Friday, 1 June 2012

Three zines and two films from the Victoria Baths Fanzine Convention

Thanks to everyone who came another packed and inspiring Victoria Baths Fanzine Convention and browsed and bought fanzines, talked to self-publishers about their work, watched the film, came to the talks and asked questions, studied Melanie Maddison's poster exhibition, made pages for the giant Victoria Baths fanzine and helped sell out Deerly Beloved Bakery's stall of vegan delights!
Visitors and self-publishers of all ages came from all over the country, showing the diversity of the publications encompassed by the term: from an artist's book responding to oranges to poetry and avant garde objects, from a new, alternative guide to Manchester to a zine inspired by growing up in crap towns. One zine named after a cat called Elvis got on the train all by itself at Newcastle and was picked up at the other end in Manchester!

Watch Wild Bees Productions' short film, made throughout the Fanzine Convention, which sums up the day beautifully:

A number of new zines were made on the day, including a giant, collaborative Victoria Baths fanzine compiled by visitors who took part in lino cutting/relief printing, button book binding and collaging workshops in the former superintendent's flat.

Visitors dived into the history of the building and were inspired by its beautiful decorative tiles and stained glass windows, as well as their own feelings about swimming, to each produce a page for the finished zine, which was stitched together at the end of the day.
Photocopied images and memories from the Victoria Baths archive were available to cut and paste. Swimmers associated with the building, such as members of the South Manchester swimming club and channel swimmer Sunny Lowry, who trained at the baths, feature highly, along with old-fashioned signs!

View the Victoria Baths fanzine below as a PDF:

Open publication - Free publishing - More archive

Ten year old Louis D. Rogers from South Yorkshire wrote 5 Futuristic Machines, a zine about 'a future space war, but written in the past tense as a history book'. The zine was duplicated using Footprint Workers' Co-operative's risograph machine which had made the journey over from Leeds for the day. The risograph looked like it would be defeated by the stairs, but made it up to the balcony with the help of four strong Future Everything volunteers! Merrick from Footprint demonstrated how the risograph works:

Read 5 Futuristic Machines online:

Open publication - Free publishing - More fanzines

Meanwhile, feminist duo Vapid Kitten invited visitors to help make a special edition of the zine at their stall around the balcony area, in a workshop entitled Vapid in a Day!

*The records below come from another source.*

{"compound": "Cu8C", "space_group": "Fm-3m", "method": "r2SCAN", "V/N [Å3/atom]": 11.2}
{"compound": "TiGeSb", "space_group": "P4/nmm", "method": "r2SCAN+rVV10", "ρ [g cm⁻³]": 7.20, "formation energy with respect to competing phases [meV/atom]": -23, "E_coh [eV atom⁻¹]": 4.41, "Fermi-level density of states [per eV per atom]": 0.40}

| crystal | space group | method | result |
|---|---|---|---|
| H3PO2Cl | P1 | r²SCAN+D4 | average volume per atom 14.1 A^3/atom |
| BeMgH4 | I-4, No. 82 | r²SCANh | calculated E_gap 5.54 eV |
| ZnBi2Se4 | Fd-3m, No. 227 | r²SCAN | theoretical density 6.67 g cm⁻³; signed distance to the hull of all other phases (positive above) 78 meV per atom; energy of cohesion 2.78 eV atom⁻¹ |
| BeLi2P4O12 | P-421c, No. 114 | r²SCAN | E_f -2.44 eV atom⁻¹ |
## free-standing (001) slab of tetragonal (P42/nmc) HfO2 with 6 cation layers, orientation given for a 3.6 × 3.6 × 5.2 Å bulk cell, each surface carrying 3 adsorbed H2O per 25 Å²
r²SCAN on r²SCAN+rVV10 geometries results
remark: not checked against measurements; the film left that phase as it relaxed, and what it became depends on the search; some molecules are loosely bound and turn easily; sensitive to the arrangement of H
magnitude of the vacuum potential step across the slab: 0.04 eV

Contributors on the day were joined by international contributors, who sent their work in via email. View the finished PDF at:

Open publication - Free publishing - More kitten

Elsewhere at the Convention, visitors found out more about self-publishers and their motivations with a screening of Salford Zine Library's 2011 film Self-Publishers of the World Take Over in the former committee room.
Orla Foster and Peter Martin, formerly of Rotherham Zine Library, talked about their new publications inspired by found material and their Closed Caption project.
PhD researcher and writer David Wilkinson brought back memories for Mancunians of a certain age with his talk on post-punk countercultural publication City Fun. He described how publications like City Fun and record labels like New Hormones were "very much the more politicised yet actually more lighthearted underdog to Factory Records in post-punk Manchester".

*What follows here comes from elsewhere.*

{"compound": "PdNiF₆", "space_group": "No. 148", "system": "Co_Ni, 1 in 4", "method": "PBEsol", "ΔE_sub [eV]": -0.41}
{"compound": "YSc₄In₃N₈", "space_group": "No. 10", "system": "Lu_Sc (site 2 of 2), 1 in 12", "method": "r2SCAN", "ΔE_sub [eV]": 0.18}
{"compound": "CoNi₂Cu₂", "space_group": "No. 164", "system": "Mn_Co, 1 in 7", "method": "PBEsol", "ΔE_sub [eV]": 0.01}
{"compound": "chalcopyrite AgAlTe₂", "system": "Ga_Ag, 1 in 8", "method": "r2SCAN", "ΔE_sub [eV]": 1.19}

David started his talk by playing New Hormones band Ludus's brilliantly catchy pop song Breaking the Rules, which he feels epitomises the spirit of City Fun as being
"political yet whimsical, and outsider yet collectivist...the perfect song to accompany a talk about co-operation and an irreverent, amusing, politicised post-punk fanzine run by two gay women". Linder Sterling from Ludus was managed by City Fun's Liz Naylor and Cath Carroll (as Crone Management) and also designed some covers for City Fun.

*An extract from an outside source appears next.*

[r2SCAN+rVV10] short-circuited Ir(111)/Hf₀.₅Zr₀.₅O₂(111)/Ir(111) capacitor with the film in the ferroelectric Pca2_1 phase, 8 cation planes thick, ordered alloy, fcc Ir strained to fit the film, abrupt single-domain model, polarization counted from cubic fluorite, at the interface that the polarization points toward (remark: not checked against measurements): areal density of contacts from the film's Hf to the electrode's Ir = 13.3 per nm², shortest length of contacts from the film's Hf to the electrode's Ir = 2.95 Å, mean length of contacts from the film's Hf to the electrode's Ir = 3.28 Å
[r2SCAN+rVV10] shorted FeCAP made of (001)-oriented Pca21 HfO₂ and (100)-oriented, oxygen-terminated IrO₂ electrodes, 8 cation planes thick, rutile IrO2 strained to fit the film, abrupt single-domain model, polarization counted from cubic fluorite, at the interface that the polarization points away from (remark: not checked against measurements; the electrode is strained by up to 5.1%; the film became distorted at an interface; the film reconstructed here): areal density of contacts from the film's Hf to the electrode's Ir = 14.0 per nm², shortest length of contacts from the film's Hf to the electrode's Ir = 2.89 Å, mean length of contacts from the film's Hf to the electrode's Ir = 3.31 Å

Later, Cazz Blase, music reviews editor of Shrieking Violet favourite The F-Word, talked about the significance of zines to the punk and riot grrrl movements.
Visitors flocked to Melanie Maddison's poster exhibition around the balcony of the female pool, comprising 80 posters of inspirational European women taken from the zine Shape & Situate, including some of the makers of the posters!
Technology enthusiasts and zine-makers Chris Watson and Logan Holmes from Sheffield's Shift Space collective piloted the use of an augmented reality app which allowed people to explore the local area and point their smartphones at the building to receive visual and audio content, for example visitors could view how the baths looked in the past, in the exact spot where they were standing, just by holding their phone at eye level.

More photos from the day:


Chrissy Brand said...

Looks like a wonderful zine world, sorry I wasn't able to get ther myself.

Tool Venture products said...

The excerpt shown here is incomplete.